Happiness is a quality of life we feel everyone has a right to pursue. So much so that it’s written in our constitution. What we think of when we envision happiness has a lot to say about what we are using that right for. Some of us maybe think of our family, a lone cabin in the woods, a bigger paycheck, or retirement. Regardless of what it looks like for you, happiness is typically seen as corresponding with a material gain accompanied by a rush of neurotransmitters.
Contentment on the other hand is not perceived as exciting. We don’t explicitly have a right to pursue contentment, at least in writing, even though that may be a decent pursuit when we think about it. Contentment is usually taken to be a place of rest. A feeling after all the work has been done and we can sit with it and know it is good just the way it is.

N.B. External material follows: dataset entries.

First-principles data

tetragonal W₂MnPtNi₂ [No. 99], +0.8% biaxial strain in the (100) plane by PBEsol => lattice constant c 11.32 Å, density 15.30 g/cm³, mean distance to the nearest neighbour 2.619 Å, shortest distance from Ni to its first shell of neighbours 2.603 Å, longest distance from Ni to its first shell of neighbours 2.677 Å, strain normal to the (100) plane -0.509 %
tetragonal CuAlTe₂ [No. 122], -1.6% uniaxial strain along [100] by HSE06 => lattice constant c 12.08 Å, density 5.216 g/cm³, mean distance to the nearest neighbour 2.607 Å, shortest distance from Cu to its first shell of neighbours 2.599 Å, longest distance from Cu to its first shell of neighbours 2.601 Å, mean transverse strain 0.637 % [lab value: unstrained CuAlTe2 (I-42d): a = 5.96, c = 11.78 Å (experimental value quoted from Hahn et al.); unstrained CuAlTe2 (chalcopyrite, I-42d): density = 5.5 g/cm³]
trigonal PbBPO₅ [No. 152], +2.4% biaxial strain in the (10-10) plane by r2SCAN => lattice constant c 7.045 Å, density 5.566 g/cm³, mean distance to the nearest neighbour 1.624 Å, shortest distance from P to its first shell of neighbours 1.505 Å, longest distance from P to its first shell of neighbours 1.591 Å, strain normal to the (10-10) plane -1.618 % [lab value: unstrained PbBPO5 (P3121): a = 6.851, c = 6.821 Å (diffraction)]
tetragonal CoNiP [No. 129], -3% biaxial strain in the (100) plane by r2SCAN => lattice constant c 5.502 Å, density 7.957 g/cm³, mean distance to the nearest neighbour 2.097 Å, shortest distance from Ni to its first shell of neighbours 2.183 Å, longest distance from Ni to its first shell of neighbours 2.376 Å, strain normal to the (100) plane 3.132 %
tetragonal TaMo₈ [No. 139], +1% biaxial strain in the (100) plane by r2SCAN => lattice constant c 3.203 Å, density 10.85 g/cm³, mean distance to the nearest neighbour 2.733 Å, shortest distance from Ta to its first shell of neighbours 2.783 Å, longest distance from Ta to its first shell of neighbours 2.783 Å, strain normal to the (100) plane -0.665 %
tetragonal Ni₁₂AlP₃ [No. 123], +0.8% biaxial strain in the (100) plane by r2SCAN => lattice constant c 14.00 Å, density 8.113 g/cm³, mean distance to the nearest neighbour 2.407 Å, shortest distance from Ni to its first shell of neighbours 2.353 Å, longest distance from Ni to its first shell of neighbours 2.547 Å, strain normal to the (100) plane -0.875 %
rhombohedral Hf₂CrMn₃ [No. 166], -1.2% biaxial strain in the (10-10) plane by PBEsol => lattice constant c 11.55 Å, density 11.58 g/cm³, mean distance to the nearest neighbour 2.528 Å, shortest distance from Cr to its first shell of neighbours 2.397 Å, longest distance from Cr to its first shell of neighbours 2.409 Å, strain normal to the (10-10) plane 1.236 %
tetragonal AgLi₂PSe₄ [No. 121] by r2SCAN (remark: doubtful) => lattice constant c 10.66 Å
tetragonal Ru₂NiCuAl₂ [No. 99], +0.5% uniaxial strain along [100] by r2SCAN => lattice constant c 17.22 Å, density 8.312 g/cm³, mean distance to the nearest neighbour 2.527 Å, shortest distance from Ni to its first shell of neighbours 2.466 Å, longest distance from Ni to its first shell of neighbours 2.973 Å, mean transverse strain -0.183 %
chalcopyrite CuInS₂ [No. 122], +2% uniaxial strain along [100] by PBEsol => lattice constant c 10.96 Å, density 4.826 g/cm³, mean distance to the nearest neighbour 2.337 Å, shortest distance from Cu to its first shell of neighbours 2.286 Å, longest distance from Cu to its first shell of neighbours 2.288 Å, mean transverse strain -0.791 % [lab value: unstrained CuInS2 (chalcopyrite, I-42d): a = 5.52, c = 11.06 Å, density = 4.75 g/cm³]
Pd2CuSn4 [R-3m], +3% biaxial strain in the (11-20) plane by r2SCAN => lattice constant c 28.03 Å, density 8.397 g/cm³, mean distance to the nearest neighbour 2.704 Å, shortest distance from Cu to its first shell of neighbours 2.659 Å, longest distance from Cu to its first shell of neighbours 2.792 Å, strain normal to the (11-20) plane -3.772 %
B8 MgTe, -1% uniaxial strain along [1-100] by HSE06 => lattice constant c 6.839 Å, density 4.869 g/cm³, mean distance to the nearest neighbour 2.947 Å, shortest distance from Mg to its first shell of neighbours 2.947 Å, longest distance from Mg to its first shell of neighbours 2.965 Å, mean transverse strain 0.245 % [lab value: unstrained MgTe (wurtzite, P63mc): density = 3.85 g/cm³]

Contentment has gotten something of a bad name in our culture. We’re on the go all of the time, we always need to be doing something to get somewhere. If we are content, that seems to imply that we’ve put less energy towards the chase and we’re satisfied with sitting on our ass not doing anything about it. If we’re in an interview for a promotion for example, we probably shouldn’t tell our boss that we are content where we are. Our culture values striving for more, and equivocates contentment with either dropping out of the game, or mere laziness.

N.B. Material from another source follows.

First-principles data

At the rev-vdW-DF2 level, Al3B5N8 (C2) (+3% biaxial strain in the (100) plane) shows a lattice constant a of 10.94 Å, a lattice constant b of 4.802 Å, a lattice constant c of 5.637 Å, a density of 2.852 g/cm³, a mean distance to the nearest neighbour of 1.567 Å and a shortest distance from B to its first shell of neighbours of 1.467 Å. At the DFT-PBEsol level, TaNb2VO10 (P-4, no. 81) (-1.2% biaxial strain in the (001) plane) shows a lattice constant a of 6.755 Å, a lattice constant c of 4.078 Å, a density of 5.155 g/cm³, a mean distance to the nearest neighbour of 1.774 Å, a shortest distance from V to its first shell of neighbours of 1.716 Å and a longest distance from V to its first shell of neighbours of 1.716 Å. According to DFT-PBE, KBiSn2O6 (Amm2, no. 38) has a lattice constant a of 8.255 Å, a lattice constant b of 5.812 Å, a lattice constant c of 5.929 Å, a density of 6.789 g/cm³, a mean distance to the nearest neighbour of 2.155 Å and a shortest distance from K to its first shell of neighbours of 2.906 Å. According to rev-vdW-DF2, CoI2 (P-3m1, no. 164) (at 1 GPa) has a lattice constant a of 3.832 Å, a lattice constant c of 6.075 Å, a density of 6.722 g/cm³, a mean distance to the nearest neighbour of 2.641 Å, a shortest distance from Co to its first shell of neighbours of 2.641 Å and a longest distance from Co to its first shell of neighbours of 2.641 Å. Experimentally, CoI2 (P-3m1) at ambient pressure has a = 3.96 Å and a density of 5.68 g/cm³ (288 to 298 K). According to PBE+U, CsGe3VO9 (P-6c2) has a lattice constant a of 7.148 Å and a lattice constant c of 10.03 Å. At the DFT-PBEsol level, TiSiC2 (P3m1, no. 156) (+1% biaxial strain in the (0001) plane) shows a lattice constant a of 3.210 Å, a lattice constant c of 10.51 Å, a density of 3.540 g/cm³, a mean distance to the nearest neighbour of 1.940 Å, a shortest distance from C to its first shell of neighbours of 1.892 Å and a longest distance from C to its first shell of neighbours of 2.071 Å. At the DFT-r2SCAN level, Hf3C2 (P63/mmc, no. 194) shows a lattice constant a of 3.267 Å, a lattice constant c of 16.31 Å, a density of 12.32 g/cm³, a mean distance to the nearest neighbour of 2.236 Å, a shortest distance from Hf to its first shell of neighbours of 2.210 Å and a longest distance from Hf to its first shell of neighbours of 2.341 Å. According to DFT-PBE, YNi9In2 (P4/mbm, no. 127) has a lattice constant a of 8.220 Å and a lattice constant c of 4.836 Å. In the lab, YNi9In2 (P4/mbm) shows a = 8.216, c = 4.827 Å (superstructure to Ce(Mn0.55Ni0.45)11 type). According to PBE+U, CaGd2OS3 (Pnma) has a lattice constant a of 12.87 Å, a lattice constant b of 3.860 Å and a lattice constant c of 12.09 Å. According to DFT-PBEsol, GeSi2 (Cm, no. 8) (+1.5% biaxial strain in the (001) plane) has a lattice constant a of 20.31 Å, a lattice constant b of 3.961 Å, a lattice constant c of 6.711 Å, a density of 3.334 g/cm³, a mean distance to the nearest neighbour of 2.386 Å and a shortest distance from Ge to its first shell of neighbours of 2.404 Å. According to DFT-PBEsol, ordered Ta0.5Nb0.5Co2 (P-6m2, no. 187) (+1.2% biaxial strain in the (0001) plane) has a lattice constant a of 4.764 Å, a lattice constant c of 7.567 Å, a density of 11.38 g/cm³, a mean distance to the nearest neighbour of 2.476 Å, a longest distance from Ta to its first shell of neighbours of 2.913 Å and a strain normal to the (0001) plane of -0.911 %. According to DFT-PBEsol, NaCl-type LaAs (at 1 GPa) has a lattice constant a of 6.086 Å, a density of 6.301 g/cm³, a mean distance to the nearest neighbour of 3.043 Å and a shortest distance from La to another atom of 3.043 Å. In experiments on LaAs (NaCl type (B1), Fm-3m) at ambient pressure, a = 6.13 Å. At the DFT-PBE level, InNbCSn (P3m1, no. 156) (at 0.5 GPa) shows a lattice constant a of 3.438 Å, a lattice constant c of 8.024 Å, a density of 6.843 g/cm³, a mean distance to the nearest neighbour of 2.219 Å and a mean distance from the Nb site to its first shell of neighbours of 1.899 Å. At the DFT-PBE level, CaGa2Si2O8 (P-3c1) shows a lattice constant a of 5.220 Å, a lattice constant c of 15.18 Å, a density of 3.372 g/cm³ and a mean distance to the nearest neighbour of 1.720 Å. At the DFT-PBE level, In2GeSiO7 (Cm) (+0.75% biaxial strain in the (100) plane) shows a lattice constant a of 6.673 Å, a lattice constant b of 8.925 Å, a lattice constant c of 4.925 Å, a density of 5.136 g/cm³, a mean distance to the nearest neighbour of 1.778 Å and a shortest distance from In to its first shell of neighbours of 2.121 Å. According to DFT-PBE, ordered In0.4Ga0.2Al0.4Sb (R3m, no. 160) (+1% uniaxial strain along [1-100]) has a lattice constant a of 4.547 Å, a lattice constant c of 55.32 Å, a density of 4.872 g/cm³, a mean distance to the nearest neighbour of 2.730 Å, a shortest distance from Ga to its first shell of neighbours of 2.692 Å and a longest distance from Ga to its first shell of neighbours of 2.754 Å.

It’s rather sad to look at these two definitions and think about some of the implications of what they mean for our lives. Material happiness is something for the minority. Not everyone will get material things in this world that some define as resulting in happiness. There are those of us that will be forever chasing happiness. We will have projected goodness just out of reach until one day we realize it is the end and we never really got what we thought we were promised.

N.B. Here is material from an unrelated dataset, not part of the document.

With transition-state theory with Eckart tunneling on PBE0-D3(BJ)//ωB97X-D3(BJ) (ωB97X-V for some structures), we obtain for the gas-phase reaction MoOCl4 + B(OH)(OSiH3)2 → Mo(OB(OSiH3)2)(OH)Cl4 (second reactant: a molecular model of boron's hydroxyl; surface modeled: silica) (remark: not checked against measurements) a log10 of the high-pressure-limit rate constant (cm³ molecule⁻¹ s⁻¹) at 100 °C of -30.7, a log10 of the high-pressure-limit rate constant (cm³ molecule⁻¹ s⁻¹) at 200 °C of -27.7, a log10 of the high-pressure-limit rate constant (cm³ molecule⁻¹ s⁻¹) at 300 °C of -25.6 and a log10 of the high-pressure-limit rate constant (cm³ molecule⁻¹ s⁻¹) at 400 °C of -24.2. Calculations on a freestanding 0.37-nm-thick (111)-oriented thin film of TiN (No. 225) (thickness 3 atomic layers, two Ti-terminated surfaces, T = 300 K, I ∥ [10-1]) with DFT (r2SCAN) (remark: not checked against measurements; magnetic here, unlike the bulk, perhaps spuriously) yield a ballistic Landauer conductance per width of 5.61 G₀/nm, a ballistic conductance per unit cross-sectional area of 1.18 ×10¹⁵ S/m², a ballistic conductance per unit area relative to bulk of 0.943, a σ/σ_bulk in the constant relaxation time approximation with τ = τ_bulk of 0.365 and a percentage of ballistic conductance from the spin channel that dominates transport of 50 %. Calculations on the Σ5 (001) twist grain boundary in diamond-cubic Si with hybrid DFT (HSE06) (remark: not checked against measurements) yield a work of separation, W_sep of 2.65 J/m^2. With harmonic transition-state theory on optB88-vdW//rev-vdW-DF2, we obtain for OSiO(ads) → SiO(ads) + O(ads) on NiAl(110) with mixed Al/Ni termination (remark: the same calculation in rev-vdW-DF2 missed its lab check on barriers) a log10 kf(200 °C) in s⁻¹ of 4.6, a log10 kf(300 °C) in s⁻¹ of 6.0, a log10 kf(400 °C) in s⁻¹ of 7.1 and a base-10 logarithm of the per-site reverse rate constant in s⁻¹ at 300 °C and unit coverages of 11.7. Calculations on the gas-phase dissociation GeH2Me⁻ → GeH2 + CH3⁻ with ωB97M-V//ωB97X-D3(BJ) (remark: not checked against measurements) yield a dissociation energy at 0 K of 3.45 eV. Calculations on cleavage of iodine from surface-bound MoO₂I₂, with MoO₂I and I both staying adsorbed, on tetragonal MoSi₂(112) terminated by silicon with optB88-vdW//rev-vdW-DF2 (remark: this method puts whole depositions too far uphill; the surface itself rearranges) yield a surface reaction energy ΔE, each adsorbate in its own cell of -1.01 eV. With r2SCAN-D4/SMD//B3LYP-D4, we obtain for the aqueous cleavage of the Si-C bond of Si(OH)3-CH3 (a cluster model of a low-k organosilicate) by two HF (3 further explicit waters, etchant at 1 mol/L, its parts already together, associative path) (remark: this method missed its lab check) a relative Gibbs energy of the pre-reactive complex (25 °C, separated reactants as zero) of 15.1 kJ/mol, a Gibbs free energy of the first transition state (Si-F bond formation) relative to the separated reactants at 25 °C of 63.2 kJ/mol, a G(adduct intermediate) − G(separated reactants) at 25 °C of 54.7 kJ/mol, a G_rel of TS2 (Si–C scission + 2 H transfers, 25 °C, zero at isolated reactants) of 146.9 kJ/mol and a ΔGPC relative to isolated reactants (T = 25 °C) of -95.2 kJ/mol. Calculations on a sodium-on-carbon substitution in zinc-blende SiC with hybrid DFT (HSE06) (remark: a less sure level) yield a (3+/2+) defect level above the top of the valence band of 1.13 eV and a (3+/2+) defect level below the bottom of the conduction band of 1.10 eV. With r2SCAN ΔSCF on r2SCAN+rVV10 geometries, we obtain for a surface Ru atom (bonded to 9 Ru, and to 2 C of the adsorbate; 1.1 Å below the adsorbate-free surface's top heavy atom) beside intact adsorbed C2H4 on O(2×2)/Ru(0001) surface with hcp-site O at 1/4 ML coverage (adsorbed at an areal density of 0.99/nm²) a Ru 3d5/2 core-level binding energy relative to EF (calibrated against one experimental peak) of 279.62 eV, a Ru 3d5/2 BE shift from the substrate signal of -0.38 eV, an initial-state contribution to the Ru 3d5/2 core-level shift relative to the substrate peak of -0.40 eV and a ΔBE_final(Ru 3d5/2) vs. substrate peak of 0.02 eV. With rev-vdW-DF2, we obtain for Mo(CH₃NCH₂)(N(CH₃)₂) adsorbed on the Mo (110) facet (remark: this method missed its lab check) an E_f (vs. Mo(s), CH₄(g), NH₃(g), H₂(g)) of 1.69 eV. Calculations on Ir–Cl bond scission in IrCl* to give Ir* and Cl* on I-modified Ir(111) (5.8 I adatoms per nm²) (1.03 nm² surface supercell) with harmonic transition-state theory on rev-vdW-DF2 (remark: this method missed its lab check on clean surfaces' barriers) yield a log10 kf(200 °C) in s⁻¹ of 7.5, a log10 kf(300 °C) in s⁻¹ of 8.4, a log10 kf(400 °C) in s⁻¹ of 9.0 and a base-10 logarithm of the per-site reverse rate constant in s⁻¹ at 300 °C and unit coverages of 6.0. With HSE06 on r2SCAN+rVV10 geometries, we obtain for Pca2₁ HfO₂ with 12.5% Al on cation sites and compensating vacancies on 3.12% of O sites, dopants filling adjacent cation planes perpendicular to the b axis in turn (free of stress, Hf₂₈Al₄O₆₂ per cell, coherent 180° polarization switching through the tetragonal (t) phase) (remark: the tetragonal structure is distorted) a theoretical E_gap (at the transition state) of 5.41 eV.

If only there was a way to get the best of both of these feelings and carry them with us in our daily lives. Contentment is great because it is always immediate, its a stable place to live in. Happiness is great because it’s a positive experience, although fleeting as it is usually a temporal experience. In short, we are attempting to find something consistent and attribute an association of positivity towards it.
This is an iconic quest for those of us interested in introspection. The quest for happiness is initially done with external goods in mind as previously mentioned. We rarely consider that happiness is something which can be found internally, even if we have heard it many times before. During introspection, the subject we are looking into is an internal good, namely ourselves. If we can become happy with what we find during this study, we will have succeeded in merging happiness with contentment. What you wind up being happy with, is you, which is just about the most consistent thing in your life.